Like life

700 years of figural sculpture at The Met Breuer

In his presentation Messy History? held on the exhibition Like life – Sculpture, Color and the Body at The Met Breuer in New York, Thomas DeCosta Kaufmann quoted a long list of historical sources and documented facts, based on which it cannot be established with certainty what factors were considered by the Central European aristocratic courts and palaces in the 16th-17th centuries when selecting figurative sculptural works for the art cabinets of Ambras, Dresden and Prague, all regarded back then as artistic, scientific and collectors’ wonders. The tastes and market conditions ensuring the availability of artworks at the time are among the possible criteria.

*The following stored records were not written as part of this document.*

Ba₃MgO₉Sb₂ (space group P6₃/mmc), structure relaxed with r2SCAN+rVV10 by DFT (r2SCAN) (remark: of the electrons alone, at long wavelengths) => refractive index 1.92, birefringence 0.0279
α-NbO2 (space group I41/a) by DFT-PBE (remark: of the electrons alone, at long wavelengths) => refractive index 3.58, birefringence 0.276
zinc-blende InP by B3LYP (remark: of the electrons alone, at long wavelengths) => refractive index 3.14, birefringence 0.000 [observed: refractive index 3.1 (298 K)]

1. Mn3Co in P63/mmc, (0001) slab, film 7.8 angstroms in thickness: HSE06 hybrid DFT N(E) within ~0.2 eV of EF 0.700 states/eV per atom
2. HfPd2In, (110)-oriented slab, roughly 10 angstroms thick: r2SCAN meta-GGA N(E) within ~0.2 eV of EF 0.499 states/eV per atom
3. La2RuPd in Fm-3m, (110) slab, film 10.1 angstroms in thickness: r2SCAN meta-GGA N(E) within ~0.2 eV of EF 0.595 states/eV per atom
4. TiNi4Cu3 in I4/mmm, (100) slab, film 3.6 angstroms in thickness: DFT (PBEsol) N(E) within ~0.2 eV of EF 0.703 states/eV per atom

Calculations on rhombohedral Hg3UO6 (mercury uranium oxide) (R-3) with HSE06 yield a calculated band-gap energy of 3.48 eV.

Calculations on tetragonal FePd intermetallic (P4/mmm) with r2SCAN yield a G of 50 GPa and a Young's modulus of elasticity of 136 GPa.

Calculations on monoclinic Po3Se4 (C2/c) with r2SCAN+rVV10 yield a G of 13 GPa and a Young's modulus of elasticity of 34 GPa.

Calculations on orthorhombic Ca2MgPd2 intermetallic (Immm) with r2SCAN yield an enthalpy of formation of -0.66 eV per atom.

With r2SCAN, we obtain for Nb4SiSb2 (I4/mcm) a G of 81 GPa and a Young's modulus of elasticity of 202 GPa.

With r2SCAN, we obtain for AlBS3 (Cc) an average volume per atom of 19.6 Å³ per atom.

With r2SCAN, for the best-conducting or the mean polarisation, we obtain for hexagonal Li2PtIn intermetallic (P63/mmc) a ħω_p of the lowest plasmon (most conductive polarisation or polarisation average) of 7.37 eV.

Calculations on trigonal AgBiSnS3 (silver bismuth tin sulfide) (P3m1) with r2SCAN+rVV10 yield a total magnetic moment per atom of 0.00 μB per atom.

With HSE06, we obtain for monoclinic CaBeB2O5 (C2) a calculated band-gap energy of 7.13 eV.

Calculations on monoclinic Na2ScAlS4 (sodium scandium aluminum sulfide) (P2/m) with r2SCAN yield a crystal density of 2.69 g cm⁻³ and a cohesive energy (E_coh) of 4.37 eV per atom.

With r2SCAN, we obtain for the (11-2) surface of K4MgS3 (C2/m) a surface formation energy of 0.30 J/m^2.

Calculations on wurtzite ZnS (P63mc) with r2SCAN+rVV10 yield an average volume per atom of 19.4 Å³ per atom. Measurements on it find a volume of 19.81 Å³/atom (diffraction).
tetragonal lithia (001) (P4₂/mnm, #136), 9.2 Å film by r2SCAN meta-GGA → electron affinity 1.4 eV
Simulation summary

compound & space group & functional & result \\
\hline
Br6 K2 Th1 & P3̄1m & rVV10 & enthalpy of formation -2.02 eV per atom \\
Sr3MgAg2 & P4/mmm & r2SCAN & a-axis lattice constant 3.940 Å; lattice parameter c 12.35 Å; ρ 4.357 g/cm^3; average nearest-neighbor distance ⟨dNN⟩ 3.418 Å; average bond length from Sr to its 13 closest atoms 3.641 Å \\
Calculated properties

| Crystal | Space group | Case | Method | Remark | Result |
|---|---|---|---|---|---|
| Ti2CoAu | P4/mmm | - | PBEsol+DMFT | - | maximum long-time d-shell magnetic moment in the paramagnetic phase 0.499 Bohr magnetons; maximum short-time (τ = 0) d-shell moment 1.658 Bohr magnetons; quasiparticle mass enhancement factor m*/mb 1.475 |
| monoclinic HfZr2VN4 | C2 | no spin | GGA-PBEsol | - | mean atomic volume 11.0 Å3/atom |
| Al5Ga2P6As | R3m | at 1 GPa | SCAN+rVV10 | - | calculated minimum direct band gap 2.149 eV |
| cubic TiTaFeNi | F-43m | - | MACE-MPA-0 (machine-learned potential) | - | bulk modulus B0 174 GPa |
| B2 PdAl | Pm-3m | -0.8% biaxial strain in the (001) plane | optB88-vdW | doubtful: the k-mesh, or the interpolation on it, may be too coarse | strain energy per atom 0.121 meV atom⁻¹; average in-plane stress (tensile positive) -0.632 GPa |
| triclinic C6H10N4O | P-1 | - | vdW-DF3-opt2 | - | calculated band gap 3.82 eV |
| hexagonal V5Ge3 | P63/mcm | - | GGA-PBEsol | - | density of states within about 0.4 eV of the Fermi energy 0.980 states/eV per atom; DOS spin polarization near EF 0.78 %; largest local spin magnetic moment μ_spin 0.281 Bohr magnetons |
| Cs2RbNbOF5 | I4mm | +2% biaxial strain in the (100) plane | SevenNet-0 (machine-learned potential) | - | mean atomic volume 22.1 Å3/atom |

Simulation summary

| Formula | Symmetry | System | Method | Result | experiment |
|---|---|---|---|---|---|
| tetragonal WSi2 | I4/mmm | - | DFT-r2SCAN | lattice constant a 3.212 Å; lattice constant c 7.804 Å | a = 3.22, c = 7.87 Å (body-centered tetragonal, X-ray diffraction) |
| Al3 Ni1 Y1 | Pnma, no. 62 | axes b < a < c | DFT-r2SCAN | lattice constant a 8.121 Å; lattice constant b 4.029 Å; lattice constant c 10.609 Å | a = 8.153 Å (polycrystal, X-ray powder diffraction, on the paper's own axes) |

DFT results

We ran r2SCAN on MgHg2SSe2(010) surface (Cmc21, No. 36) (10.9 Å thick film) and found that its computed direct gap Eg,dir is 1.369 eV.
When FrLiZnPo2 (I-4m2) is calculated with HSE06, the computed direct gap Eg,dir is 1.264 eV.
We ran LDA on InGa2B2P5(11-20) surface (R3m, No. 160) (5.4 Å thick film) (remark: doubtful: the cells may differ in a second way, such as a distortion that only some of them made, so their differences needn't come from the stated change) and found that its computed direct gap Eg,dir is 0.308 eV.
When BaZrN2(100) surface (P4/nmm, No. 129) (6.2 Å thick film) is calculated with PBEsol, the computed direct gap Eg,dir is 1.164 eV. Measurements on bulk BaZrN2 (P4/nmm) find a smallest direct gap of 1.99 eV (298 K, diffuse reflectance).
When YO2(010) surface (C2/m, No. 12) (9.3 Å thick film) is calculated with HISS, the computed direct gap Eg,dir is 4.580 eV.
We ran HSE06+D3 on a two-dimensional structure of CdAt2 (P-3m1, No. 164) (thickness 1 layer) and found that its computed direct gap Eg,dir is 2.846 eV.
We ran HISS on KLiPdCl6(11-20) surface (P312, No. 149) (6.3 Å thick film) and found that its computed direct gap Eg,dir is 3.626 eV.
When CsI4(001) surface (P21/c, No. 14) (20.4 Å thick film) is calculated with HSE06, the computed direct gap Eg,dir is 2.739 eV.
We ran PBEsol on Mg2SnSiP4 (I-4, No. 82) and found that its computed direct gap Eg,dir is 1.574 eV.
We ran HISS on a two-dimensional structure of InAlCl6 (C2, No. 5) (2 monolayers) and found that its computed direct gap Eg,dir is 6.145 eV.
We ran HSE06 on In5N2PAs2(11-20) surface (R3m, No. 160) (5.9 Å thick film) and found that its computed direct gap Eg,dir is 1.242 eV.
When Bi2O2Se(001) surface (C2/c, No. 15) (11.5 Å thick film) is calculated with HSE06, the computed direct gap Eg,dir is 2.663 eV.
We ran HISS on TiSnS4(010) surface (P21/c, No. 14) (9.2 Å thick film) and found that its computed direct gap Eg,dir is 1.638 eV.
When the (11-20) surface of SrZnO2 (R-3m) (5.7 Å film) is calculated with HSE06, the computed direct gap Eg,dir is 3.692 eV. In the lab, SrZnO2 (Pnma) shows a band gap of 3.95 eV (nanostructure, optical absorption edge).
When NaMgSb (P4/nmm) is calculated with r2SCAN, the computed direct gap Eg,dir is 1.628 eV.
When ScInZnSe3 (P21/m) is calculated with TASK, the computed direct gap Eg,dir is 2.032 eV.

DFT results

According to PET-OMat-S (machine-learned potential), orthorhombic TaRu<sub>3</sub>Al<sub>2</sub> (space group Cmmm) has a G<sub>VRH</sub> of 116.1 GPa, a Hill-averaged Young's modulus of 296.0 GPa, a ν (Hill average) of 0.275, a polycrystalline longitudinal sound velocity of 6.014 km/s, an aggregate shear-wave velocity V<sub>S</sub> of 3.350 km/s and a θ<sub>D</sub> from the mean sound velocity of 456.5 K. According to r²SCAN, tetragonal Pt<sub>2</sub>CuIn (space group I4/mmm) has a crystal density of 15.31 g/cc, an average nearest-neighbour interatomic distance of 2.759 angstrom, a unit cell dimension a of 4.065 angstrom, a c of 7.462 angstrom and an average of the 12 shortest interatomic distances from the In site of 2.797 angstrom. According to r²SCAN, tetragonal Sr<sub>2</sub>AlO<sub>4</sub> (space group I4/mmm) (remark: doubtful) has an electrical resistivity at 300 K of 99.0 micro-ohm cm. According to optB88-vdW, Zr2S (space group Cmcm) has a density of states within about 0.4 eV of the Fermi energy of 0.575 states/eV per atom. At the PET-OMat-S (machine-learned potential) level, tetragonal Mg<sub>6</sub>LaTi (space group P4/mmm) (remark: not the ground state) shows an incompressibility of 43 GPa. According to r²SCAN, MgGaAlSe3Te (space group P1) has a CBM effective mass of 0.24 mₑ. According to SOGGA, monoclinic LaHf<sub>2</sub>Cd<sub>3</sub>In<sub>6</sub> (space group C2/m) has a ΔE<sub>f</sub> of -0.26 eV/atom. At the MACE-MPA-0 (machine-learned potential) level, monoclinic Pb<sub>2</sub>WO<sub>5</sub> (space group C2/c) shows a volume of 16.0 Å3/atom. At the vdW-DF2 level, tetragonal LaAgOSe (space group P4/nmm) (uniaxial strain ∥ [001]: +1%) shows a lowest zone-center optical phonon frequency (negative if imaginary) of 13.02 cm⁻¹. At the optB88-vdW level, Ga5P3Se3 (space group Pmm2) shows a computed energy gap of 0.62 eV. According to PBEsol+D3, tetragonal Ba<sub>2</sub>Al<sub>4</sub>Si<sub>3</sub>Ge (space group P-4m2) has a ΔE<sub>f</sub> of -0.32 eV/atom. According to optB86b-vdW, monoclinic Rb<sub>2</sub>PdHg<sub>2</sub>Cl<sub>8</sub> (space group C2/m) (remark: doubtful: it includes the strain energy of another functional's geometry) has a ΔE<sub>f</sub> of -1.20 eV/atom.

When Rb2P3N3 [Fmmm] is calculated with r2SCAN+D3(BJ) (remark: doubtful: the cell and its end members may not have kept one structure), the energy of mixing ΔE_mix (reference states: RbN3 and RbP3, both in space group I4/mcm) is 134.0 meV per atom.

Computed values

DFT-r2SCAN gives TiHfON$_2$ in I4mm a G-modulus of 45.5 GPa, an E of 125 GPa, a ν of 0.38, a crystallographic density D$_x$ of 5.73 g/cm^3, an inverse volume compressibility of 169 GPa and a universal anisotropy index (5G_V/G$_R$ + K$_V$/K$_R$ − 6) of 3.3.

The Met Breuer’s Like life – Sculpture, Color and the Body provides a cross-section of the figural sculpture of 700 years through 127 works displayed in seven thematic chapters which, similarly to the Renaissance aristocratic collections, does not follow a tradition, convention or chronology. Western art is the main focus of what appears to be a subjective selection of works, and although in places the arrangement might come across as anachronistic, a clear balance is created between eras, styles and genres.

The basic tenet of the exhibition concept is that since the Renaissance coloured, polychrome (religious and secular) sculptures have been a subject of debate that divided theoreticians, even though every period has outstanding painted figurative sculptures that defy the prevailing aesthetic and cultural expectations. ‘Excessively’ life-like depictions are far from the ideal of classical art but, in the same way, works made of perishable materials were probably associated far less with metaphysical connotations than with primal, instinctive emotions and content even in their day.

As the subtitle shows, walking through the spacious halls, visitors are guided through the debates that existed between the constantly changing depictions, colours, and modelling of material and the reception of the works by the audiences of the time. Although it was difficult to demonstrate temporal changes in the body-image receptions through analogous sculptures displayed physically far apart, the narrative or personal story of the works created a conceptual field strong enough to dissolve traditional theoretical dialogues.

Marcel Breuer’s famous building in New York, a monumental sculpture of a kind, has hosted the modern and contemporary collection of The Metropolitan Museum since 2016 under the name The Met Breuer. It had previously been the venue for the Whitney Museum, which then moved to West Manhattan, to Renzo Piano’s building. Breuer’s building on Madison Avenue was renovated for the 2016 opening in the spirit of the Bauhaus, with respect to the architect’s unique style, spaces and taste, and was made suitable for occasional thematic exhibitions showing contemporary positions and new aspects, and at times raising questions of institutional criticism.